Bring this mixture to the boil-not a roiling boil, just the beginnings of a boil when tiny delicate bubbles circle the rim of the pot.

Now remove the pot from stove.

Whi;p up the eggs until frothy. Don’t do this by hand. Use a mixer. It’s best to whip eggs while the borsht is heating up.

While your eggs are beating themselves think about your grandmother who probably used a hand beater (and may not have had have jarred borsht either)

Now comes the intagashlingination.

Pour the heated borsht into a heat proof measuring cup with a spout and slowly pour it over the beaten eggs while the mixer is running. Keep the stream of borsht thin otherwise the eggs might curdle

Now you are done. Put the borsht in the fridge right away .

Serve very cold .

You can serve it in glasses like a shake or in a shallow soup bowl garnished with a boiled potato wedge and/or a scoop of sour cream.

Do not freeze

Enjoy

Confession. I wanted to add with a photo of a boiled potato wedge sitting like a canoe inside a pink borsht lake but every time I tried to photograph this scene my potato sank. By the time I fished it out it was covered with pink goo and not very pretty.

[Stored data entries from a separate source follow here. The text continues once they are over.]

formula & symmetry & case & expt. & theory & remark & surface energy [J m-2] \\
\hline
ordered PbS$_{0.8}$Te$_{0.2}$ (110) & C2/m & 8.2 Å thick & - & PW91 & doubtful: it includes the strain energy of another functional's geometry & 0.30 \\
TiNbO4 & I-4m2 & (100) surface, 5.9 Å film & - & BLYP & doubtful: it includes the strain energy of another functional's geometry & 0.62 \\
Ta$_{2}$O$_{5}$ (010) & Cmmm & 13.0 Å thick & - & MACE-MPA-0 (machine-learned potential) & - & 0.69 \\
Ga3PAsSb & P3m1 & (11-20) surface, 8.1 Å film & - & PET-OMat-S (machine-learned potential) & - & 0.46 \\
MgPb (110) & P4/mmm & 10.4 Å thick & - & PBEsol & doubtful: it includes the strain energy of another functional's geometry & 0.53 \\
rock-salt CdO (001) & - & 4.7 Å thick & CdO (Fm-3m): mean surface energy = 0.5 J/m² (rough surface enthalpy from heat of dissolution of powder, heat of solution calorimetry) & AM05 & doubtful: it includes the strain energy of another functional's geometry & 0.70 \\
Au$_{2}$InSb (100) & P2$_{1}$/m & 11.2 Å thick & - & WC & doubtful: it includes the strain energy of another functional's geometry & 0.61 \\
SnAl$_{2}$ (11$\bar{2}$0) & P6$_{2}$22 & 11.2 Å thick & - & PBE+D3(BJ) & doubtful: it includes the strain energy of another functional's geometry & 0.74 \\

Simulation summary

CaTe, (110) slab, about 9 Å thick | vdW-DF-cx | ionization energy: 4.19 eV
In₂SeS (space group R3m, no. 160), isolated sheet, 2 layers | PBE+D3(BJ) (remark: doubtful) | ionization energy: 6.04 eV
BiSeCl (space group Pnma, no. 62), (010) facet, 6.2 Å film | PBEsol+D3(BJ) | ionization energy: 5.48 eV
Ga3TeSe2, sheet | rSCAN | ionization energy: 5.92 eV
Crystal  Space group  Method  Linear dichroism of the N K edge [Mb]  Depth of the N K edge's first peak under the conduction band by the Bethe-Salpeter equation [eV]
triclinic (HF)4(NF3)  P1  BSE on r2SCAN  14.048  9.6
tetragonal (NF4)(BrF4)  I-4  BSE on r2SCAN  0.310  8.0
monoclinic (NO2)BrF4  C2/m  BSE on r2SCAN  23.284  8.4
monoclinic nitrosyl fluoroborate ((NO)(BF4))  C2  BSE on r2SCAN  25.763  9.4
(NO2)H4F5  I-4  BSE on r2SCAN  23.183  9.7
gamma-ammonium bromide  -  BSE on r2SCAN  1.155  1.0
triclinic (HF)3(NO2F)  P1  BSE on r2SCAN  22.029  9.0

Calculated properties

According to DFT-PBEsol, rhombohedral CuLaO$_3$ (+1% uniaxial strain parallel to [11$\bar{2}$0]) has a calculated bandgap energy of 0.00 eV.

According to MACE-MPA-0+D3(BJ) (machine-learned potential), Ga$_2$Al$_2$In$_2$Te$_5$Se (space group Cm) (+3% uniaxial strain parallel to [010]) has an energy difference ΔE with respect to the unstrained lattice of 4.094 meV atom⁻¹ and a uniaxial stress σ (positive in tension) of 1.375 GPa.

At the OFR2 level, NaNCO (space group R3m) shows an electron band mass of 0.62 mₑ.

In the lab, FeSi (P213) shows a Debye temperature of 690 K (from elastic constants, ultrasonic elastic constants). At the PET-OMAD-S (machine-learned potential) level, epsilon-FeSi shows an isotropic aggregate V$_P$ of 7.667 km/s, a polycrystalline transverse sound velocity of 4.424 km/s and a Debye temperature from elastic wave velocities of 664.4 K.

At the DFT-r2SCAN level, BaCu$_2$O$_2$ (barium copper oxide) (space group I4$_1$/amd) (+1% uniaxial strain parallel to [001]) shows a calculated E$_g$^dir of 1.745 eV.

According to DFT-r2SCAN, HfPt$_6$Ge$_6$ (hafnium platinum germanide) (space group P6/mmm) has an average DOS within approximately ±0.4 eV of the Fermi level of 0.508 states/eV per atom.

According to PET-OMat-S (machine-learned potential), Hf$_4$MgGaN$_2$ (hafnium magnesium gallium nitride) (space group P$\bar{6}$m2) (remark: without LO-TO splitting) has a highest Γ-point phonon frequency of 524 cm⁻¹.

At the DFT-PBEsol level, Ba2CuF6 (space group I4/mmm) (remark: doubtful) shows an enthalpy of formation of -3.06 eV atom⁻¹.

Fancying myself a food stylist, I inserted toothpicksk to hold it up, but alas, my potato still sank.

I now realize that my problem was that my soup bowl was too deep. For the desired look, I needed a shallower bowl.

With Pesach around the corner, I didn’t have time to rush out and buy supplies so dear reader, please use your imagination. Let me know how it turns out.